Okay, I realize this might have gone beyond a poorly made drunken decision.
I know that what happened between us that night shouldn’t have happened. I know you’re probably regretting it just as much – if not more – than I am. I won’t take full responsibility for it, but I was definitely complicit. If I’m being honest, all the details leading up to that moment and some of the details of it are a bit cloudy. But I remember enough, which is probably what you remember, too.
You knew I was in a bit of a vulnerable place. Things went south in my last relationship and the thought of having someone was comforting. You helped me take my mind off of everything else. Gave me something nice to think about – at least for the moment. While your personal situation is a bit different than mine, I know you were searching for the same things. But at the end of the day, who doesn’t just want someone to be there for them? I’m just not sure that’s exactly what happened between us. Is it?

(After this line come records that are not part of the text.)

Calculated properties

| compound | space group | functional | remark | result |
|---|---|---|---|---|
| rhombohedral SnCdPb2Te4 | R-3m, #166 | PET-OMat-S (machine-learned potential) | - | elastic constant C44 15.54 GPa; Poisson's ratio (Hill average) 0.354; longitudinal speed of sound in a polycrystal 2.763 km/s; transverse speed of sound in a polycrystal 1.315 km/s; elastic Debye temperature 137.2 K |
| tetragonal SnPb2SrTe4 | P4/mmm, #123 | MACE-MPA-0 (machine-learned potential) | - | elastic constant C44 11.42 GPa; Poisson's ratio (Hill average) 0.275; longitudinal speed of sound in a polycrystal 3.120 km/s; transverse speed of sound in a polycrystal 1.739 km/s; elastic Debye temperature 175.5 K |
| tetragonal ordered Cd0.8Zn0.2Se0.2Te0.8 | I-4m2, #119 | Stillinger-Weber (force field) | - | elastic constant C44 24.20 GPa; Poisson's ratio (Hill average) 0.300; longitudinal speed of sound in a polycrystal 3.595 km/s; transverse speed of sound in a polycrystal 1.922 km/s; elastic Debye temperature 202.4 K |
| tetragonal Rh6TaHf | P4/mmm, #123 | PET-OMat-S (machine-learned potential) | - | elastic constant C44 171.4 GPa; Poisson's ratio (Hill average) 0.265; longitudinal speed of sound in a polycrystal 5.557 km/s; transverse speed of sound in a polycrystal 3.143 km/s; elastic Debye temperature 421.9 K |
| hexagonal TiSc2B6 | P6/mmm, #191 | PET-OMAD-S (machine-learned potential) | - | elastic constant C44 195.5 GPa; Poisson's ratio (Hill average) 0.124; longitudinal speed of sound in a polycrystal 10.81 km/s; transverse speed of sound in a polycrystal 7.085 km/s; elastic Debye temperature 1099 K |
| cubic In2Ni | Fm-3m, #225 | DFT-PBEsol | - | elastic constant C44 37.32 GPa; Poisson's ratio (Hill average) 0.311; longitudinal speed of sound in a polycrystal 4.209 km/s; transverse speed of sound in a polycrystal 2.204 km/s; elastic Debye temperature 274.2 K |
| hexagonal NiLi5 | P-62m, #189 | MACE-MPA-0 (machine-learned potential) | - | elastic constant C44 10.84 GPa; Poisson's ratio (Hill average) 0.350; longitudinal speed of sound in a polycrystal 4.847 km/s; transverse speed of sound in a polycrystal 2.329 km/s; elastic Debye temperature 310.8 K |
| tetragonal Ga3ZnBa | I-4m2, #119 | PET-MAD-S 1.6 (machine-learned potential) | - | elastic constant C44 42.91 GPa; Poisson's ratio (Hill average) 0.218; longitudinal speed of sound in a polycrystal 3.903 km/s; transverse speed of sound in a polycrystal 2.343 km/s; elastic Debye temperature 275.6 K |
| rhombohedral ordered Hg0.4Zn0.6S0.6Se0.4 | R3m, #160 | Stillinger-Weber (force field) | - | elastic constant C44 22.10 GPa; Poisson's ratio (Hill average) 0.347; longitudinal speed of sound in a polycrystal 4.201 km/s; transverse speed of sound in a polycrystal 2.034 km/s; elastic Debye temperature 239.8 K |
| trigonal ZnSbAs | P3m1, #156 | PET-OMAD-S (machine-learned potential) | - | elastic constant C44 38.78 GPa; Poisson's ratio (Hill average) 0.303; longitudinal speed of sound in a polycrystal 3.743 km/s; transverse speed of sound in a polycrystal 1.991 km/s; elastic Debye temperature 239.8 K |
| tetragonal PdMg2 | I4/mcm, #140 | SevenNet-l3i5 (machine-learned potential) | - | elastic constant C44 11.82 GPa; Poisson's ratio (Hill average) 0.395; longitudinal speed of sound in a polycrystal 4.158 km/s; transverse speed of sound in a polycrystal 1.732 km/s; elastic Debye temperature 217.9 K |
| tetragonal InHg2AgS4 | I-42m, #121 | DFT-PBEsol | - | elastic constant C44 23.49 GPa; Poisson's ratio (Hill average) 0.381; longitudinal speed of sound in a polycrystal 3.616 km/s; transverse speed of sound in a polycrystal 1.584 km/s; elastic Debye temperature 183.1 K |
| rhombohedral Cu4InY3O8 | R-3m, #166 | PET-OMAD-S (machine-learned potential) | - | elastic constant C44 21.84 GPa; highest zone-centre vibration of the computed cell 664.1 cm⁻¹; energy of mixing from YCuO2 and InCuO2 in the R-3m structure 20.35 meV/atom; Poisson's ratio (Hill average) 0.354; longitudinal speed of sound in a polycrystal 5.747 km/s; transverse speed of sound in a polycrystal 2.733 km/s |
| tetragonal In4NPAs2 | I-4, #82 | DFT-PBEsol | - | elastic constant C44 40.67 GPa; Poisson's ratio (Hill average) 0.314; Vickers hardness (empirical estimate) 4.630 GPa; longitudinal speed of sound in a polycrystal 4.436 km/s; transverse speed of sound in a polycrystal 2.312 km/s; elastic Debye temperature 268.2 K |
| hexagonal NbKS2 | P-6m2, #187 | PET-MAD-S 1.6 (machine-learned potential) | - | elastic constant C44 40.69 GPa; Poisson's ratio (Hill average) 0.239; longitudinal speed of sound in a polycrystal 5.830 km/s; transverse speed of sound in a polycrystal 3.413 km/s; elastic Debye temperature 414.1 K |
| rhombohedral ordered In0.125Ga0.625Al0.25As | R3m, #160 | DFT-PBEsol | - | elastic constant C44 34.42 GPa; Poisson's ratio (Hill average) 0.257; Vickers hardness (empirical estimate) 5.917 GPa; longitudinal speed of sound in a polycrystal 4.915 km/s; transverse speed of sound in a polycrystal 2.811 km/s; elastic Debye temperature 325.2 K |
| Zr2AgCd | P4/mmm | hybrid DFT (HSE06) | - | elastic constant C44 57.82 GPa |
| rhombohedral ZnCa4Se5 | R-3m, #166 | MACE-MPA-0 (machine-learned potential) | - | elastic constant C44 23.17 GPa; Poisson's ratio (Hill average) 0.371; longitudinal speed of sound in a polycrystal 4.103 km/s; transverse speed of sound in a polycrystal 1.856 km/s; elastic Debye temperature 212.7 K |
| tetragonal ZnNiPtTi | I-4m2, #119 | MACE-MPA-0 (machine-learned potential) | - | elastic constant C44 92.52 GPa; Poisson's ratio (Hill average) 0.347 |
| rhombohedral Ga4In3Sb7 | R3m, #160 | PET-OMat-S+D3(BJ) (machine-learned potential) | - | elastic constant C44 18.58 GPa; Poisson's ratio (Hill average) 0.292; Vickers hardness (empirical estimate) 3.172 GPa; longitudinal speed of sound in a polycrystal 3.583 km/s; transverse speed of sound in a polycrystal 1.943 km/s; elastic Debye temperature 204.5 K |
| rhombohedral FeCsF6 | R-3m, #166 | MACE-MPA-0+D3(BJ) (machine-learned potential) | doubtful: it relaxed to a cell whose proportions differ from the given one's by over 8% | elastic constant C44 13.34 GPa; Poisson's ratio (Hill average) 0.266; longitudinal speed of sound in a polycrystal 3.398 km/s; transverse speed of sound in a polycrystal 1.920 km/s; elastic Debye temperature 238.6 K |
| InAl2PAs2 | I-4m2 | PET-MAD-S 1.6 (machine-learned potential) | - | elastic constant C44 48.42 GPa; Poisson's ratio (Hill average) 0.266; Vickers hardness (empirical estimate) 5.594 GPa; longitudinal speed of sound in a polycrystal 5.344 km/s; transverse speed of sound in a polycrystal 3.017 km/s; elastic Debye temperature 347.5 K |
| tetragonal Hf3CB2 | I4/mmm, #139 | SevenNet-l3i5 (machine-learned potential) | - | elastic constant C44 78.09 GPa; Poisson's ratio (Hill average) 0.255; longitudinal speed of sound in a polycrystal 5.699 km/s; transverse speed of sound in a polycrystal 3.270 km/s; elastic Debye temperature 453.1 K |
| tetragonal BeGeN2 | I-42d, #122 | PET-OMat-S (machine-learned potential) | - | elastic constant C44 183.9 GPa; Poisson's ratio (Hill average) 0.207; longitudinal speed of sound in a polycrystal 8.805 km/s; transverse speed of sound in a polycrystal 5.354 km/s; elastic Debye temperature 833.9 K |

Wasn’t what started between us more of an escape? Mine from my past. Yours from your present. Just a night to get away and not think about anything that really mattered (not to say that you don’t matter, but I think you catch my drift). I think that we’re both in the process of realizing that there is no way to “just get away” like that. Those ghosts we’re running from will still be haunting us when we get back home, now they’ll just be angrier.
But I think the worst part is that I did want it to be you some day, and that idea, that future, seems shot now. I know it shouldn’t have changed my opinion of you, and while I wish I could say that’s true, deep down, some small part of our relationship will always be different. Some small part of you will always be different. And I bet you would say the exact same thing about it. It’s amazing what one day can change.
What we had together wasn’t what I wanted to have with you.
Is it possible that we can just pretend that nothing ever happened between us? We can just go on living life the way it was. Repress that string of events and never think or talk about them again. That’s what our society is good at, anyway. Just pretend for as long as possible that the world is how you want to see it. By the time either of us realizes the reality of our situation, hopefully, it will be passed the point where it matters.
We’re already past the point where I can get what I want, so I can already foresee what’s going to happen. The next few times we see each other, we’ll try to pretend like nothing happened. It’ll be a strain and kind of awkward, which is why we’ll see each other less and less. Eventually what happened will be a distant memory as will our friendship. Because some things are hard to get over.
Talk about a bad decision.
Maybe I’m wrong? Maybe we can just be friends.